_DIRECTIONS FOR THIS TASK:_ Using the page on the Apache Hudi Metadata Table below, explain in one to three sentences why file listing operations can cause trouble when data sets are large, including the case of cloud storage systems.

_DOCUMENT SECTION:_
──────────────────────────────
Skip to main content
Version: 0.12.0

Metadata Table

Motivation for a Metadata Table

The Apache Hudi Metadata Table can significantly improve read/write performance of your queries. The main purpose of the Metadata Table is to eliminate the requirement for the "list files" operation.

When reading and writing data, file listing operations are performed to get the current view of the file system. When data sets are large, listing all the files may be a performance bottleneck, but more importantly in the case of cloud storage systems like AWS S3, the large number of file listing requests sometimes causes throttling due to certain request limits. The Metadata Table will instead proactively maintain the list of files and remove the need for recursive file listing operations

Some numbers from a study:

Running a TPCDS benchmark the p50 list latencies for a single folder scales ~linearly with the amount of files/objects:

Number of files/objects1001K10K100K
P50 list latency50ms131ms1062ms9932ms

Whereas listings from the Metadata Table will not scale linearly with file/object count and instead take about 100-500ms per read even for very large tables. Even better, the timeline server caches portions of the metadata (currently only for writers), and provides ~10ms performance for listings.
──────────────────────────────
_PROVIDED MATERIAL:_
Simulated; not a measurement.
{"formula": "Si2ON2", "space_group": "Cmc2_1", "property": "a dopant's or impurity's charge states, levels and formation energy", "of": {"defect": "Zr on Si's site"}, "series": ["Guests on Si's site in Si2ON2 (Cmc2_1)", "Zr on Si's site in different crystals"], "results": {"r²SCAN": {"method": {"name": "r²SCAN supercell at one k-point, searched from several starting structures in PBEsol, corrected for its size, and set against HSE06's band edges, with the energies of the states that are stable or nearly so from a larger supercell of 160 atoms", "program": "VASP 6.6.1 for the supercells and the alignment of the band edges, and our DFT code for the host's permittivities, gap in HSE06 and competing phases, with our own scripts for the search, the relaxations and the size correction", "known_error": "As it's run here, against 33 measured levels of 4d and 5d metals on a site (21 in Si or Ge), this method was 0.18 eV off on average, or 14% of the gap (35% at worst), and mostly too high, where guessing mid-gap is 26% off. Any that it didn't find in the gap (5) count as at its edge. That passed our mark. The tests of the method as it's run here weren't blind: the calculation, and our rules for which values count, were refined after results on those cases had been seen, though nothing was fitted to them. Localised holes have come out as much as 0.8 eV too deep, which for Zn in Ga₂O₃ was 108% of the measured depth. Formation energies were checked only for 8 interstitial 3d metals in Si, and were 0.43 eV (16%) from measured ones on average, and mostly too low.", "formation_energies": "They are VASP's, all lowered by 0.05 eV, which is our DFT code's difference from it on single points at a charge of 0, each with its own elements. That is because VASP's PAW files here are lighter."}, "values": {"host_band_gap_in_HSE06_eV": 6.62, "stable_charges": [1, 0, -2], "transition_levels": [{"charges": "+1/0", "rests_on": "the carrier's orbital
──────────────────────────────
_SOLUTION TO THE PROBLEM:_ File listing operations are performed to get the current view of the file system when reading and writing data, and with large data sets, listing all the files may be a performance bottleneck. In cloud storage systems like AWS S3, the large number of file listing requests also sometimes causes throttling because of certain request limits.